As the dossier shows, the Iraqi security apparatus and weaponry are not incidental extras to be used in extremis. They are fundamental to the regime's exercise of power. The Iraqi regime has systematically persecuted and oppressed ethnic and religious groups. No group has suffered more than the Iraqi Kurds. In one year, Amnesty International estimates that more than 100,000 Kurds disappeared or were killed. The world had a glimpse of the genocide in 1988 when Iraqi planes used poison gas to kill 5,000 Kurds in Halabja. By then, Saddam had already shown his appetite for chemical weapons in the war with Iran. Halabja confirmed that Saddam's weapons of mass destruction would be turned against his own people as well as the outside world.

Mr. Tam Dalyell (Linlithgow) rose

Ann Clwyd rose

Mr. Straw: I give way to my hon. Friend the Member for Cynon Valley (Ann Clwyd).

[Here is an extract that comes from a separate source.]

0.3333, 0.2421], ["N", 0.6667, 0.6667, 0.2421], ["N", 0.8333, 1.0, 0.2421], ["N", 0.6667, 0.1667, 0.2421], ["N", 0.8333, 0.5, 0.2421], ["N", 0.0, 0.8333, 0.2421], ["N", 1.0, 0.3333, 0.2421], ["H", 0.3333, 1.0, 0.2644], ["H", 0.1667, 0.1667, 0.2644], ["H", 0.3333, 0.5, 0.2644], ["H", 0.5, 0.8333, 0.2644], ["H", 0.6667, 0.6667, 0.2644], ["H", 0.6667, 0.1667, 0.2644], ["H", 0.8333, 0.5, 0.2644], ["H", 0.0, 0.8333, 0.2644], ["H", 1.0, 0.3333, 0.2644], ["O", 0.3628, 0.8117, 0.9066], ["O", 0.018, 0.243, 0.8131], ["O", 0.3614, 0.6074, 0.7311], ["O", 0.5278, 0.3159, 0.9142], ["O", 0.9348, 0.918, 0.8762], ["Y", 0.8735, 0.6025, 0.8358], ["O", 0.0072, 0.4787, 0.658], ["O", 0.6828, 0.3415, 0.652], ["O", 0.9758, 0.5794, 0.7957], ["O", 0.1453, 0.24, 0.7665], ["O", 0.5486, 0.2403, 0.7737], ["O", 0.2851, 0.3046, 0.7039], ["Y", 0.8097, 0.4123, 0.7692], ["Si", 0.4145, 0.0802, 0.7671], ["O", 0.9617, 0.1518, 0.9009], ["Si", 0.008, 0.8116, 0.9501], ["Y", 0.0753, 0.0447, 0.7392], ["O", 0.9581, 0.9954, 0.6546], ["O", 0.3258, 0.6699, 0.96], ["O", 0.4144, 0.9572, 0.7873], ["Y", 0.244, 0.271, 0.8128], ["O", 0.2313, 0.0326, 0.8832], ["O", 0.2099, 0.4897, 0.7768], ["Si", 0.9861, 0.2058, 0.7777], ["O", 0.5006, 0.0759, 0.9034], ["Y", 0.3032, 0.992, 0.9309], ["Y", 0.7582, 0.837, 0.7917], ["O", 0.9132, 0.4133, 0.8488], ["O", 0.6186, 0.8542, 0.7154], ["Si", 0.3145, 0.3132, 0.669], ["O", 0.8992, 0.038, 0.7724], ["O", 0.8021, 0.2918, 0.9026], ["O", 0.664, 0.8478, 0.9599], ["O", 0.4537, 0.4101, 0.7874], ["O", 0.3298, 0.1812, 0.6566], ["Y", 0.6995, 0.5243, 0.9279], ["O", 0.6312, 0.9182, 0.8987], ["O", 0.7858, 0.5652, 0.7424], ["O", 0.2218, 0.7184, 0.7542], ["O", 0.648, 0.8148, 0.6559], ["O", 0.1647, 0.9811, 0.7056], ["Y", 0.461, 0.8194, 0.8219], ["Si", 0.353, 0.4953, 0.8703], ["Si", 0.2107, 0.5692, 0.7474], ["O", 0.545, 0.0708, 0.658], ["O", 0.7396, 0.9379, 0.8335], ["Si", 0.5358, 0.335, 0.8008], ["O", 0.4687, 0.6527, 0.8583], ["O", 0.4291, 0.2313, 0.8251], ["O", 0.0995, 0.4872, 0.7207], ["O", 0.1753, 0.312, 0.6549], ["O", 0.5057, 0.5148, 0.9556], ["O", 0.6971, 0.4248, 0.8096], ["Y", 0.1624, 0.8124, 0.7922], ["O", 0.1689, 0.3196, 0.9577], ["Y", 0.0237, 0.3173, 0.6879], ["Y", 0.3451, 0.3402, 0.9301], ["Y", 0.005, 0.8481, 0.674], ["O", 0.7496, 0.6931, 0.826], ["Y", 0.1638, 0.6619, 0.6848], ["O", 0.9803, 0.6759, 0.7069], ["O", 0.5545, 0.7922, 0.7821], ["O", 0.8657, 0.6753, 0.9612], ["O", 0.3995, 0.3771, 0.874], ["O", 0.5598, 0.5285, 0.7099], ["O", 0.3134, 0.6307, 0.6568], ["O", 0.9907, 0.9481, 0.9577], ["O", 0.8194, 0.5299, 0.8844], ["Y", 0.4905, 0.6723, 0.6864], ["Si", 0.0889, 0.9579, 0.8616], ["O", 0.1524, 0.8277, 0.9655], ["Y", 0.1628, 0.6599, 0.9307], ["Si", 0.4975, 0.9376, 0.8893], ["Y", 0.3582, 0.0129, 0.6895], ["O", 0.2629, 0.0668, 0.7721], ["O", 0.2414, 0.7076, 0.8208], ["Y", 0.7933, 0.9684, 0.6888], ["O", 0.0682, 0.8306, 0.8396], ["O", 0.0607, 0.8003, 0.9179], ["Si", 0.893, 0.4319, 0.8836], ["O", 0.2308, 0.4266, 0.8452], ["O", 0.6935, 0.375, 0.9622], ["Y", 0.6998, 0.7674, 0.8648], ["O", 0.8707, 0.8285, 0.7151], ["O", 0.1125, 0.0903, 0.8403], ["O", 0.691, 0.7094, 0.9112], ["O", 0.8272, 0.1534, 0.9567], ["Y", 0.4957, 0.7089, 0.9305], ["O", 0.1848, 0.8397, 0.6556], ["O", 0.0148, 0.4945, 0.9593], ["Y", 0.7238, 0.497, 0.691], ["Y", 0.9287, 0.1127, 0.8541], ["Y", 0.4645, 0.8539, 0.7433], ["Y", 0.6518, 0.1932, 0.9388], ["Y", 0.1, 0.4878, 0.8178], ["O", 0.9681, 0.1349, 0.7118], ["Y", 0.8298, 0.9611, 0.9272], ["O", 0.0476, 0.5009, 0.8984], ["O", 0.4885, 0.9684, 0.8554], ["O", 0.3148, 0.5103, 0.9047], ["Y", 0.3963, 0.4349, 0.7418], ["O", 0.4754, 0.0122, 0.9602], ["O", 0.313, 0.1564, 0.9575], ["Si", 0.6904, 0.2139, 0.6687], ["O", 0.9117, 0.2923, 0.7678], ["O", 0.9884, 0.8165, 0.7622], ["O", 0.8202, 0.6505, 0.6561], ["O", 0.4522, 0.4569, 0.6561], ["Si", 0.9101, 0.7223, 0.7334], ["O", 0.3619, 0.8254, 0.6994], ["O", 0.7223, 0.277, 0.7014], ["Y", 0.0054, 0.321, 0.9309], ["O", 0.8135, 0.1753, 0.6583], ["O", 0.4491, 0.0529, 0.7343], ["Y", 0.4504, 0.2047, 0.872]]}, "structure_after_r2scan": {"lattice_angstrom": [[9.567, 5.524, 0.0], [-9.567, 5.524, 0.0], [0.0, 0.0, 45.563]], "sites_fractional": [["Ga", 0.0001, 0.4966, 0.6186], ["Ga", 0.1711, 0.8328, 0.615], ["Ga", 0.995, 0.0027, 0.6154], ["Ga", 0.1682, 0.3328, 0.613], ["Ga", 0.3309, 0.6621, 0.6176], ["Ga", 0.3336, 0.1674, 0.6155], ["Ga", 0.4958, 0.4968, 0.6155], ["Ga", 0.6639, 0.83, 0.6167], ["Ga", 0.5076, 0.0075, 0.6169], ["Ga", 0.6693, 0.3384, 0.6119], ["Ga", 0.8299, 0.6624, 0.6167], ["Ga", 0.8334, 0.1666, 0.6156], ["N", 0.1655, 0.6635, 0.6023], ["N", 0.3386, 0.0032, 0.6027], ["N", 0.1662, 0.1635, 0.6009], ["N", 0.3336, 0.5002, 0.6006], ["N", 0.4972, 0.8351, 0.6033], ["N", 0.499, 0.333, 0.6009], ["N", 0.6637, 0.663, 0.6021], ["N", 0.8273, 0.9992, 0.6014], ["N", 0.6702, 0.1693, 0.6008], ["N", 0.8394, 0.5031, 0.6011], ["N", 0.0003, 0.8339, 0.6031], ["N", 0.9994, 0.3309, 0.602], ["Ga", 0.1664, 0.6654, 0.5595], ["Ga", 0.3346, 0.0007, 0.5592], ["Ga", 0.1665, 0.1658, 0.5585], ["Ga", 0.3339, 0.5009, 0.5584], ["Ga", 0.4992, 0.8334, 0.5599], ["Ga", 0.4993, 0.3336, 0.5584], ["Ga", 0.6664, 0.6662, 0.5592], ["Ga", 0.8321, 0.9999, 0.5588], ["Ga", 0.6671, 0.1662, 0.5583], ["Ga", 0.8358, 0.5018, 0.5588], ["Ga", 0.9998, 0.8332, 0.5596], ["Ga", 0.9994, 0.3334, 0.559], ["N", 0.0, 0.5, 0.5448], ["N", 0.1667, 0.8333, 0.5448], ["N", 0.0, 0.0, 0.5448], ["N", 0.1667, 0.3333, 0.5448], ["N", 0.3333, 0.6667, 0.5448], ["N", 0.3333, 0.1667, 0.5448], ["N", 0.5, 0.5, 0.5448], ["N", 0.6667, 0.8333, 0.5448], ["N", 0.5, 0.0, 0.5448], ["N", 0.6667, 0.3333, 0.5448], ["N", 0.8333, 0.6667, 0.5448], ["N", 0.8333, 0.1667, 0.5448], ["Ga", 0.0, 0.5, 0.5018], ["Ga", 0.1667, 0.8333, 0.5018], ["Ga", 0.0, 0.0, 0.5018], ["Ga", 0.1667, 0.3333, 0.5018], ["Ga", 0.3333, 0.6667, 0.5018], ["Ga", 0.3333, 0.1667, 0.5018], ["Ga", 0.5, 0.5, 0.5018], ["Ga", 0.6667, 0.8333, 0.5018], ["Ga", 0.5, 0.0, 0.5018], ["Ga", 0.6667, 0.3333, 0.5018], ["Ga", 0.8333, 0.6667, 0.5018], ["Ga", 0.8333, 0.1667, 0.5018], ["N", 0.1667, 0.6667, 0.4877], ["N", 0.3333, 1.0, 0.4877], ["N", 0.1667, 0.1667, 0.4877], ["N", 0.3333, 0.5, 0.4877], ["N", 0.5, 0.8333, 0.4877], ["N", 0.5, 0.3333, 0.4877], ["N", 0.6667, 0.6667, 0.4877], ["N", 0.8333, 1.0, 0.4877], ["N", 0.6667, 0.1667, 0.4877], ["N", 0.8333, 0.5, 0.4877], ["N", 0.0, 0.8333, 0.4877], ["N", 1.0, 0.3333, 0.4877], ["Ga", 0.1667, 0.6667, 0.4448], ["Ga", 0.3333, 1.0, 0.4448], ["Ga", 0.1667, 0.1667, 0.4448], ["Ga", 0.3333, 0.5, 0.4448], ["Ga", 0.5, 0.8333, 0.4448], ["Ga", 0.5, 0.3333, 0.4448], ["Ga", 0.6667, 0.6667, 0.4448], ["Ga", 0.8333, 1.0, 0.4448], ["Ga", 0.6667, 0.1667, 0.4448], ["Ga", 0.8333, 0.5, 0.4448], ["Ga", 0.0, 0.8333, 0.4448], ["Ga", 1.0, 0.3333, 0.4448], ["N", 0.0, 0.5, 0.4307], ["N", 0.1667, 0.8333, 0.4307], ["N", 0.0, 0.0, 0.4307], ["N", 0.1667, 0.3333, 0.4307], ["N", 0.3333, 0.6667, 0.4307], ["N", 0.3333, 0.1667, 0.4307], ["N", 0.5, 0.5, 0.4307], ["N", 0.6667, 0.8333, 0.4307], ["N", 0.5, 0.0, 0.4307], ["N", 0.6667, 0.3333, 0.4307], ["N", 0.8333, 0.6667, 0.4307], ["N", 0.8333, 0.1667, 0.4307], ["Ga", 0.0, 0.5, 0.3878], ["Ga", 0.1667, 0.8333, 0.3878], ["Ga", 0.0, 0.0, 0.3878], ["Ga", 0.1667, 0.3333, 0.3878], ["Ga", 0.3333, 0.6667, 0.3878], ["Ga", 0.3333, 0.1667, 0.3878], ["Ga", 0.5, 0.5, 0.3878], ["Ga", 0.6667, 0.8333, 0.3878], ["Ga", 0.5, 0.0, 0.3878], ["Ga", 0.6667, 0.3333, 0.3878], ["Ga", 0.8333, 0.6667, 0.3878], ["Ga", 0.8333, 0.1667, 0.3878], ["N", 0.1667, 0.6667, 0.3737], ["N", 0.3333, 1.0, 0.3737], ["N", 0.1667, 0.1667, 0.3737], ["N", 0.3333, 0.5, 0.3737], ["N", 0.5, 0.8333, 0.3737], ["N", 0.5, 0.3333, 0.3737], ["N", 0.6667, 0.6667, 0.3737], ["N", 0.8333, 1.0, 0.3737], ["N", 0.6667, 0.1667, 0.3737], ["N", 0.8333, 0.5, 0.3737], ["N", 0.0, 0.8333, 0.3737], ["N", 1.0, 0.3333, 0.3737], ["H", 0.3333, 1.0, 0.3514], ["H", 0.1667, 0.1667, 0.3514], ["H", 0.3333, 0.5, 0.3514], ["H", 0.5, 0.8333, 0.3514], ["H", 0.6667, 0.6667, 0.3514], ["H", 0.6667, 0.1667, 0.3514], ["H", 0.8333, 0.5, 0.3514], ["H", 0.0, 0.8333, 0.3514], ["H", 1.0, 0.3333, 0.3514], ["Ga", 0.0007, 0.4998, 0.9993], ["Ga", 0.1692, 0.8332, 0.0062], ["Ga", 0.0006, 0.9977, 0.0005], ["Ga", 0.1663, 0.333, 0.9991], ["Ga", 0.3321, 0.6659, 0.9994], ["Ga", 0.3321, 0.1658, 0.9991], ["Ga", 0.502, 0.5043, 0.9983], ["Ga", 0.6661, 0.836, 0.9992], ["Ga", 0.4951, 0.9981, 0.9996], ["Ga", 0.6683, 0.3399, 0.0004], ["Ga", 0.8341, 0.6654, 0.0023], ["Ga", 0.8341, 0.165, 0.999], ["N", 0.1669, 0.6639, 0.0152], ["N", 0.3341, 0.0037, 0.0155], ["N", 0.1651, 0.165, 0.0135], ["N", 0.3341, 0.4997, 0.0133], ["N", 0.4989, 0.8338, 0.0139], ["N", 0.498, 0.3353, 0.0132], ["N", 0.6677, 0.6686, 0.0135], ["N", 0.8356, 0.0003, 0.0135], ["N", 0.6672, 0.1678, 0.0127], ["N", 0.8365, 0.5016, 0.0149], ["N", 0.999, 0.8334, 0.0157], ["N", 0.9993, 0.3317, 0.0135], ["Ga", 0.1668, 0.6647, 0.0575], ["Ga", 0.335, 0.0021, 0.0578], ["Ga", 0.1667, 0.1667, 0.0565], ["Ga", 0.3335, 0.4999, 0.0563], ["Ga", 0.4995, 0.8333, 0.0566], ["Ga", 0.4994, 0.3339, 0.0563], ["Ga", 0.666, 0.6667, 0.0566], ["Ga", 0.8336, 0.0003, 0.0566], ["Ga", 0.667, 0.1668, 0.0562], ["Ga", 0.8343, 0.5, 0.0573], ["Ga", 0.9991, 0.8336, 0.0581], ["Ga", 1.0, 0.333, 0.0564], ["N", 0.0, 0.5, 0.071], ["N", 0.1667, 0.8333, 0.071], ["N", 0.0, 0.0, 0.071], ["N", 0.1667, 0.3333, 0.071], ["N", 0.3333, 0.6667, 0.071], ["N", 0.3333, 0.1667, 0.071], ["N", 0.5, 0.5, 0.071], ["N", 0.6667, 0.8333, 0.071], ["N", 0.5, 0.0, 0.071], ["N", 0.6667, 0.3333, 0.071], ["N", 0.8333, 0.6667, 0.071], ["N", 0.8333, 0.1667, 0.071], ["Ga", 0.0, 0.5, 0.114], ["Ga", 0.1667, 0.8333, 0.114], ["Ga", 0.0, 0.0, 0.114], ["Ga", 0.1667, 0.3333, 0.114], ["Ga", 0.3333, 0.6667, 0.114], ["Ga", 0.3333, 0.1667, 0.114], ["Ga", 0.5, 0.5, 0.114], ["Ga", 0.6667, 0.8333, 0.114], ["Ga", 0.5, 0.0, 0.114], ["Ga", 0.6667, 0.3333, 0.114], ["Ga", 0.8333, 0.6667, 0.114], ["Ga", 0.8333, 0.1667, 0.114], ["N", 0.1667, 0.6667, 0.1281], ["N", 0.3333, 1.0, 0.1281], ["N", 0.1667, 0.1667, 0.1281], ["N", 0.3333, 0.5, 0.1281], ["N", 0.5, 0.8333, 0.1281], ["N", 0.5, 0.3333, 0.1281], ["N", 0.6667, 0.6667, 0.1281], ["N", 0.8333, 1.0, 0.1281], ["N", 0.6667, 0.1667, 0.1281], ["N", 0.8333, 0.5, 0.1281], ["N", 0.0, 0.8333, 0.1281], ["N", 1.0, 0.3333, 0.1281], ["Ga", 0.1667, 0.6667, 0.171], ["Ga", 0.3333, 1.0, 0.171], ["Ga", 0.1667, 0.1667, 0.171], ["Ga", 0.3333, 0.5, 0.171], ["Ga", 0.5, 0.8333, 0.171], ["Ga", 0.5, 0.3333, 0.171], ["Ga", 0.6667, 0.6667, 0.171], ["Ga", 0.8333, 1.0, 0.171], ["Ga", 0.6667, 0.1667, 0.171], ["Ga", 0.8333, 0.5, 0.171], ["Ga", 0.0, 0.8333, 0.171], ["Ga", 1.0, 0.3333, 0.171], ["N", 0.0, 0.5, 0.1851], ["N", 0.1667, 0.8333, 0.1851], ["N", 0.0, 0.0, 0.1851], ["N", 0.1667, 0.3333, 0.1851], ["N", 0.3333, 0.6667, 0.1851], ["N", 0.3333, 0.1667, 0.1851], ["N", 0.5, 0.5, 0.1851], ["N", 0.6667, 0.8333, 0.1851], ["N", 0.5, 0.0, 0.1851], ["N", 0.6667, 0.3333, 0.1851], ["N", 0.8333, 0.6667, 0.1851], ["N", 0.8333, 0.1667, 0.1851], ["Ga", 0.0, 0.5, 0.228], ["Ga", 0.1667, 0.8333, 0.228], ["Ga", 0.0, 0.0, 0.228], ["Ga", 0.1667, 0.3333, 0.228], ["Ga", 0.3333, 0.6667, 0.228], ["Ga", 0.3333, 0.1667, 0.228], ["Ga", 0.5, 0.5, 0.228], ["Ga", 0.6667, 0.8333, 0.228], ["Ga", 0.5, 0.0, 0.228], ["Ga", 0.6667, 0.3333, 0.228], ["Ga", 0.8333, 0.6667, 0.228], ["Ga", 0.8333, 0.1667, 0.228], ["N", 0.1667, 0.6667, 0.2421], ["N", 0.3333, 1.0, 0.2421], ["N", 0.1667, 0.1667, 0.2421], ["N", 0.3333, 0.5, 0.2421], ["N", 0.5, 0.8333, 0.2421], ["N", 0.5, 0.3333, 0.2421], ["N", 0.6667, 0.6667, 0.2421], ["N", 0.8333, 1.0, 0.2421], ["N", 0.6667, 0.1667, 0.2421], ["N", 0.8333, 0.5, 0.2421], ["N", 0.0, 0.8333, 0.2421], ["N", 1.0, 0.3333, 0.2421], ["H", 0.3333, 1.0, 0.2644], ["H", 0.1667, 0.1667, 0.2644], ["H", 0.3333, 0.5, 0.2644], ["H", 0.5, 0.8333, 0.2644], ["H", 0.6667, 0.6667, 0.2644], ["H", 0.6667, 0.1667, 0.2644], ["H", 0.8333, 0.5, 0.2644], ["H", 0.0, 0.8333, 0.2644], ["H", 1.0, 0.3333, 0.2644], ["O", 0.363, 0.82, 0.9067], ["O", 0.0324, 0.2549, 0.8134], ["O", 0.3682, 0.6127, 0.7315], ["O", 0.5143, 0.3378, 0.9095], ["O", 0.9398, 0.9274, 0.8765], ["Y", 0.8765, 0.6069, 0.8348], ["O", 0.0117, 0.4782, 0.6583], ["O", 0.6878, 0.3452, 0.652], ["O", 0.9784, 0.5847, 0.7953], ["O", 0.1584, 0.2479, 0.7664], ["O", 0.5526, 0.2464, 0.7714], ["O", 0.2797, 0.3181, 0.7026], ["Y", 0.8144, 0.4142, 0.7687], ["Si", 0.4212, 0.0831, 0.7656], ["O", 0.9581, 0.1578, 0.901], ["Si", 0.0084, 0.8153, 0.9501], ["Y", 0.081, 0.0475, 0.74],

Ann Clwyd: Given the awful atrocities committed by the Iraqi regime, will my right hon. Friend consider a non-violent option for dealing with it? It would involve bringing indictments against leading members of the regime for war crimes, crimes against humanity and genocide. I believe that such an approach should be considered. In Norway this week, we talked to the Attorney-General there about Uday Hussein, whom my right hon. Friend has just mentioned. We took a complaint about Uday Hussein to Norway, because some of his victims are there. There are also victims in the United Kingdom, so why are we not following this approach?